Task requirements:
Decide whether each of these statements agrees with the email about the ufshcd.c patch, answering yes or no and quoting the deciding words exactly. 1. The patch description says that both cases return a SCSI result of DID_REQUEUE. 2. The patch makes more insertions than deletions in the one file it changes. 3. The Signed-off-by line names Peter Wang.

Text provided:
——————————

Peter Wang (王信友) Oct. 2, 2024, 12:42 p.m. UTC | #2

On Tue, 2024-10-01 at 10:13 -0700, Bart Van Assche wrote:
>  	 
> External email : Please do not click links or open attachments until
> you have verified the sender or the content.
>  On 10/1/24 2:19 AM, peter.wang@mediatek.com wrote:
> > From: Peter Wang <peter.wang@mediatek.com>
> > 
> > After the SQ cleanup fix, the CQ will receive a response with
> > the corresponding tag marked as OCS: ABORTED. To align with
> > the behavior of Legacy SDB mode, the handling of OCS: ABORTED
> > has been changed to match that of OCS_INVALID_COMMAND_STATUS
> > (SDB), with both returning a SCSI result of DID_REQUEUE.
> > 
> > Furthermore, the workaround implemented before the SQ cleanup
> > fix can be removed.
> > 
> > Fixes: ab248643d3d6 ("scsi: ufs: core: Add error handling for MCQ
> mode")
> > Cc: stable@vger.kernel.org
> > Signed-off-by: Peter Wang <peter.wang@mediatek.com>
> > ---
> >   drivers/ufs/core/ufshcd.c | 20 ++++----------------
> >   1 file changed, 4 insertions(+), 16 deletions(-)
> > 
> > diff --git a/drivers/ufs/core/ufshcd.c b/drivers/ufs/core/ufshcd.c
> > index 24a32e2fd75e..8e2a7889a565 100644
> > --- a/drivers/ufs/core/ufshcd.c
> > +++ b/drivers/ufs/core/ufshcd.c
> > @@ -5417,10 +5417,12 @@ ufshcd_transfer_rsp_status(struct ufs_hba
> *hba, struct ufshcd_lrb *lrbp,
> >   }
> >   break;
> >   case OCS_ABORTED:
> > -result |= DID_ABORT << 16;
> > -break;
> >   case OCS_INVALID_COMMAND_STATUS:
> >   result |= DID_REQUEUE << 16;
> > +dev_warn(hba->dev,
> > +"OCS %s from controller for tag %d\n",
> > +(ocs == OCS_ABORTED? "aborted" : "invalid"),
> > +lrbp->task_tag);
> >   break;
> >   case OCS_INVALID_CMD_TABLE_ATTR:
> >   case OCS_INVALID_PRDT_ATTR:
> > @@ -6466,26 +6468,12 @@ static bool ufshcd_abort_one(struct request
> *rq, void *priv)

——————————

Data section:

Relaxed structures from a DFT study of the Ir vacancy at the coherent twin boundary on (111) in Ir (Fm-3m)

They can include metastable forms and reference structures, such as a clean host or a free molecule. Learned potentials proposed many of the starting structures, and made any amorphous part.

A guest at one site (Ir191), relaxed in r2SCAN:
191
Lattice="8.1569 -4.7094 0 0 9.4187 0 0 0 35.5277" pbc="T T T"
Ir 4.078 -2.355 -0.003
Ir 6.822 -2.397 -0.003
Ir 2.67 0 -0.003
Ir 5.438 0 -0.003
Ir 1.335 2.312 -0.003
Ir 4.078 2.355 -0.003
Ir 6.822 2.397 -0.003
Ir 0 4.709 -0.003
Ir 2.719 4.709 -0.003
Ir 5.487 4.709 -0.003
Ir 1.335 7.107 -0.003
Ir 5.454 -3.149 2.195
Ir 1.341 -0.774 2.186
Ir 4.077 -0.79 2.207
Ir 6.803 -0.783 2.207
Ir 0 1.548 2.186
Ir 2.703 1.561 2.195
Ir 5.434 1.574 2.207
Ir 1.354 3.926 2.207
Ir 4.08 3.919 2.207
Ir 6.816 3.935 2.186
Ir 0 6.297 2.195
Ir 2.723 6.283 2.207
Ir 6.8 -3.926 4.43
Ir 2.714 -1.567 4.426
Ir 5.444 -1.571 4.428
Ir 1.356 0.783 4.43
Ir 4.074 0.781 4.428
Ir 6.796 0.791 4.428
Ir 0 3.134 4.426
Ir 2.713 3.138 4.428
Ir 5.443 3.142 4.426
Ir 1.361 5.5 4.428
Ir 4.083 5.49 4.428
Ir 0 7.852 4.43
Ir 4.072 -2.351 6.628
Ir 6.796 -2.355 6.642
Ir 0 0 6.636
Ir 2.72 0.001 6.642
Ir 5.438 0 6.64
Ir 1.361 2.355 6.642
Ir 4.084 2.358 6.628
Ir 6.798 2.353 6.642
Ir 0 4.702 6.628
Ir 2.719 4.709 6.64
Ir 5.437 4.71 6.642
Ir 1.359 7.063 6.642
Ir 5.438 -3.14 8.869
Ir 1.358 -0.784 8.87
Ir 4.078 -0.785 8.869
Ir 6.797 -0.786 8.869
Ir 0 1.569 8.87
Ir 2.718 1.569 8.869
Ir 5.439 1.57 8.869
Ir 1.359 3.924 8.869
Ir 4.079 3.925 8.869
Ir 6.798 3.925 8.87
Ir 0 6.28 8.869
Ir 2.718 6.28 8.869
Ir 4.078 -2.355 11.099
Ir 6.798 -2.354 11.102
Ir 0 0 11.103
Ir 2.719 -0.001 11.102
Ir 5.438 0 11.099
Ir 1.359 2.355 11.102
Ir 4.079 2.355 11.099
Ir 6.797 2.355 11.102
Ir 0 4.709 11.099
Ir 2.719 4.709 11.099
Ir 5.437 4.709 11.102
Ir 1.36 7.064 11.102
Ir 6.797 -3.924 13.312
Ir 2.72 -1.57 13.312
Ir 5.438 -1.57 13.312
Ir 1.36 0.785 13.312
Ir 4.079 0.785 13.312
Ir 6.797 0.784 13.312
Ir 0 3.14 13.312
Ir 2.719 3.14 13.312
Ir 5.437 3.139 13.312
Ir 1.359 5.494 13.312
Ir 4.078 5.495 13.312
Ir 0 7.849 13.312
Ir 5.438 -3.14 15.538
Ir 1.36 -0.785 15.538
Ir 4.078 -0.785 15.538
Ir 6.797 -0.785 15.538
Ir 0 1.57 15.538
Ir 2.719 1.57 15.538
Ir 5.438 1.57 15.538
Ir 1.359 3.925 15.538
Ir 4.078 3.924 15.538
Ir 6.797 3.924 15.538
Ir 0 6.279 15.538
Ir 2.719 6.279 15.538
Ir 4.078 -2.355 17.76
Ir 6.797 -2.355 17.76
Ir 0 0 17.76
Ir 2.719 0 17.76
Ir 5.438 0 17.76
Ir 1.359 2.355 17.76
Ir 4.078 2.355 17.76
Ir 6.797 2.355 17.76
Ir 0 4.709 17.76
Ir 2.719 4.709 17.76
Ir 5.438 4.709 17.76
Ir 1.359 7.064 17.76
Ir 6.797 -3.924 19.983
Ir 2.719 -1.57 19.983
Ir 5.438 -1.57 19.983
Ir 1.36 0.785 19.983
Ir 4.078 0.785 19.983
Ir 6.797 0.785 19.983
Ir 0 3.139 19.983
Ir 2.719 3.14 19.983
Ir 5.438 3.14 19.983
Ir 1.359 5.494 19.983
Ir 4.078 5.494 19.983
Ir 0 7.849 19.983
Ir 5.437 -3.139 22.209
Ir 1.36 -0.785 22.208
Ir 4.079 -0.785 22.209
Ir 6.797 -0.784 22.209
Ir 0 1.57 22.208
Ir 2.72 1.57 22.209
Ir 5.438 1.57 22.209
Ir 1.359 3.925 22.209
Ir 4.078 3.924 22.209
Ir 6.797 3.924 22.208
Ir 0 6.278 22.209
Ir 2.719 6.279 22.209
Ir 4.079 -2.355 24.422
Ir 6.797 -2.355 24.418
Ir 0 0 24.418
Ir 2.719 0.001 24.418
Ir 5.438 0 24.421
Ir 1.36 2.355 24.418
Ir 4.078 2.355 24.422
Ir 6.798 2.354 24.418
Ir 0 4.709 24.422
Ir 2.719 4.709 24.421
Ir 5.437 4.71 24.418
Ir 1.359 7.063 24.418
Ir 6.798 -3.925 26.65
Ir 2.718 -1.569 26.652
Ir 5.439 -1.57 26.652
Ir 1.358 0.784 26.65
Ir 4.078 0.785 26.652
Ir 6.797 0.786 26.652
Ir 0 3.139 26.652
Ir 2.718 3.139 26.652
Ir 5.438 3.14 26.652
Ir 1.359 5.495 26.652
Ir 4.079 5.494 26.652
Ir 0 7.85 26.65
Ir 4.084 -2.358 28.893
Ir 6.798 -2.353 28.879
Ir 0 0 28.885
Ir 2.72 -0.001 28.879
Ir 5.438 0 28.881
Ir 1.359 2.356 28.879
Ir 4.072 2.351 28.893
Ir 6.796 2.355 28.879
Ir 0 4.716 28.893
Ir 2.719 4.709 28.881
Ir 5.437 4.708 28.879
Ir 1.361 7.064 28.879
Ir 5.443 -3.142 31.095
Ir 1.356 -0.783 31.09
Ir 4.074 -0.781 31.093
Ir 6.796 -0.791 31.093
Ir 0 1.566 31.09
Ir 2.714 1.567 31.095
Ir 5.444 1.571 31.093
Ir 1.361 3.918 31.093
Ir 4.083 3.929 31.093
Ir 6.8 3.926 31.09
Ir 0 6.285 31.095
Ir 2.713 6.281 31.093
Ir 6.816 -3.935 33.335
Ir 2.703 -1.561 33.326
Ir 5.434 -1.574 33.314
Ir 1.341 0.774 33.335
Ir 4.077 0.79 33.314
Ir 6.803 0.783 33.314
Ir 0 3.122 33.326
Ir 2.723 3.136 33.314
Ir 5.454 3.149 33.326
Ir 1.354 5.492 33.314
Ir 4.08 5.5 33.314
Ir 0 7.87 33.335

——————————

Answer to the exercise:
1. Yes: "with both returning a SCSI result of DID_REQUEUE"
2. No: "1 file changed, 4 insertions(+), 16 deletions(-)"
3. Yes: "Signed-off-by: Peter Wang <peter.wang@mediatek.com>"